In many places, Christianity has somehow become so intertwined with good ol' patriotism and the "empire of America" that sometimes we forget that we are to be under a new empire. We are to serve a new king in a new way. We are to be a people that stand out -- a people of love, a people of forgiveness. To show just how DIFFERENT that is from how we often perceive it, take a look at some of these quotes from early Christians:
- You who are God's servants are living in a foreign country, for your own city-state is far away from this city-state. Knowing which is yours, why do you acquire fields, costly furnishings, buildings, and frail dwellings here? Anyone who acquires things for himself in this city cannot expect to find the way home to his own City. Do you not realize that all these things here do not belong to you, that they are under a power alien to your nature? ... Instead of fields, buy for yourselves people in distress in accordance with your means.
-Hermas, 140 AD
Christians "form a rabble of profane conspiracy... They despise temples as if they were tombs... They despise titles of honor and the purple robe of high government office, though hardly able themselves to cover their nakedness. Just like a rank growth of weeds, the abominable haunts where this impious confederacy meet are multiplying all over the world. Root and branch, it should at all cost be exterminated and accursed. They love one another before being acquainted. They practice a cult of lust, calling one another brother and sister indiscriminately; under the cover of these hallowed names, fornication becomes incest."

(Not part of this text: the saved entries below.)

Computed values

formula  space group  case  functional  remark  top zone-centre optical mode [1/cm]  observed
TiRuIrAl  P4mm  at 6 GPa  PET-OMat-S+D3(BJ) (machine-learned potential)  without LO-TO splitting  433  -
ordered Si0.5Ge0.5  #40  +1.6% uniaxial deformation along [100]  GFN1-xTB (tight binding)  without LO-TO splitting  417  Si0.5Ge0.5 (diamond-type random alloy, Fd-3m): highest zone-centre phonon = 490 cm⁻¹ (film, 300 K, Raman scattering)
wurtzite AlN  P63mc  -  DFT-LDA  without LO-TO splitting  730  AlN (F-43m): highest zone-centre phonon = 646 cm⁻¹ (film, infrared spectroscopic ellipsometry)
LiBiBr4  #166  -  PET-MAD-S 1.6+D3(BJ) (machine-learned potential)  without LO-TO splitting  228  -
ordered TaSi0.5Ge0.5  #25  +0.5% uniaxial deformation along [010]  DFT (r2SCAN)  without LO-TO splitting  369  -
ordered Li0.5Na0.5O  #123  -  SevenNet-0 (machine-learned potential)  without LO-TO splitting  345  -
inverse Heusler Mn2CoAl  #216  ε_biax = +1.6% in the (001) plane  DFT (PBEsol)  doubtful; without LO-TO splitting  374  -
half-Heusler HfNiSi  -  under 8 GPa  DFT (r2SCAN)  without LO-TO splitting  333  -
Pd3Fe  Pm-3m  on the lattice of Ni3Fe  EAM (force field)  without LO-TO splitting  362  -
B2 W0.5Mo0.5  -  -  DFT (PBE)  without LO-TO splitting  181  -
ordered Y3Sc0.5In0.5N4  #166  -  SevenNet-0+D3(BJ) (machine-learned potential)  without LO-TO splitting  566  -
silicon(IV) oxide  #74  +1.6% (100) biaxial strain, out-of-plane dimension fixed  DFT (PBE)  without LO-TO splitting  1157  unstrained SiO2 (rutile (stishovite), P42/mnm): highest zone-centre phonon = 967 cm⁻¹ (Raman scattering)
ordered Ga0.5Al0.5N  #31  -  SevenNet-l3i5 (machine-learned potential)  without LO-TO splitting  706  -
CoNiTe2  #164  -  DFT (r2SCAN)  without LO-TO splitting  204  -
GaVC2  P63mc  -  DFT (PBE)  without LO-TO splitting  824  -
2H-elemental silicon  -  -2.25% (0001) biaxial strain, out-of-plane dimension fixed  DFT (PBEsol)  without LO-TO splitting  528  unstrained Si (4-layer polytype, P63/mmc): highest zone-centre phonon = 516 cm⁻¹ (powder, Raman at room temperature)
Co4TaZrSi4  #12  -  MACE-MPA-0 (machine-learned potential)  without LO-TO splitting  492  -
TaWC2  P4/mmm  +1.2% biaxial strain in the (001) plane  DFT (PBEsol)  without LO-TO splitting  644  -
ordered Ge0.5Si2.5N4  #6  +3% axial strain along [010] at fixed cross-section  DFT (PBE)  without LO-TO splitting  983  -
wurtzite ZnO  P63mc  at 8 GPa  DFT (PBEsol)  without LO-TO splitting  569  ZnO (P63mc) at ambient pressure: highest zone-centre phonon = 551.7 cm⁻¹ (single crystal, 10 K, inelastic neutron scattering)
MoSi2-type Au2Al  I4/mmm  at 4 GPa  SevenNet-0 (machine-learned potential)  without LO-TO splitting  191  -
Sr2LaTaO6  P4/mmm  -  MACE-MPA-0 (machine-learned potential)  without LO-TO splitting  793  -
vanadium(IV) sulfide  -  two-dimensional structure, uniaxially strained in-plane by +0.75%, normal to a shortest lattice vector  DFT (PBEsol)  without LO-TO splitting  451  -
Fe5Co3Ni2  #65  -  EAM (force field)  doubtful: it relaxed to a cell whose proportions differ from the given one's by over 8%; without LO-TO splitting  314  -
LaHg2  #191  -  DFT (r2SCAN)  without LO-TO splitting  117  -
ordered Ge0.5Si0.5C  #160  -  PBE+D3  without LO-TO splitting  904  -
Zn2NBr  #156  constrained to the Zn2NI lattice  PBE+rVV10L  without LO-TO splitting  573  -
ZnCdGaAl3O8  R3m  -0.75% biaxial strain in the (0001) plane  DFT (r2SCAN)  without LO-TO splitting  828  -
ordered CdS0.5Se0.5  #160  ε_biax = +1.5% in the (0001) plane  PBE+D3  without LO-TO splitting  255  -
Ba2PbSnO6  #123  -  SevenNet-0 (machine-learned potential)  without LO-TO splitting  640  -
Sb7GaP4As4  Pmm2  -  PET-OMAD-S (machine-learned potential)  without LO-TO splitting  271  -
Al2InN3  #71  -  DFT (PBE)  without LO-TO splitting  646  -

-Minucius Felix, a lawyer in Rome, before his conversion.
The professions and trades of those who are going to be accepted into the community must be examined. The nature and type of each must be established ... brothel, sculptors of idols, charioteer, athlete, gladiator ... give it up or be rejected. A military constable must be forbidden to kill, neither may he swear; if he is not willing to follow these instructions, he must be rejected. A proconsul or magistrate who wears the purple and governs by the sword shall give it up or be rejected. Anyone taking or already baptized who wants to become a soldier shall be sent away, for he has despised God.
-Hippolytus, 218 AD
We ourselves were well conversant with war, murder and everything evil, but all of us throughout the whole wide earth have traded in our weapons of war. We have exchanged our swords for plowshares, our spears for farm tools ... now we cultivate the fear of God, justice, kindness, faith, and the expectation of the future given us through the crucified one ... the more we are persecuted and martyred, the more do others in ever increasing numbers become believers.
-Justin, martyred in 165 AD
We are charged with being irreligious people and, what is more, irreligious in respect to the emperors since we refuse to pay religious homage to their imperial majesties and to their genius and refuse to swear by them. High treason is a crime of offense against the Roman religion. It is a crime of open irreligion, a raising of the hand to injure the deity ... Christians are considered to be enemies of the State ... we do not celebrate the festivals of the Caesars. Guards and informers bring up accusations against the Christians ... blasphemers and traitors ... we are charged with sacrilege and high treason ... we give testimony to the truth.
-Tertullian
I recognize no empire of this present age.
-Speratus, from "Acts of the Martyrs"
Christianity was (and is) VERY political, and at the same time, it's not about running for office and grabbing power. It's about serving a new kingdom, it's about changing allegiances. Paying homage to a new kind of king -- one who sets the example of washing your nasty, muddy feet with a towel.
Today, we often like our Jesus with a good dose of Americanism, and we often sprinkle our patriotism with a dash of God-fearing. Do we confuse the two? And do we remember that following Jesus is a whole life change, an entire "change of allegiances"?
What's it mean to live in this strange "kingdom of God"? Were those early Christians taking it too far?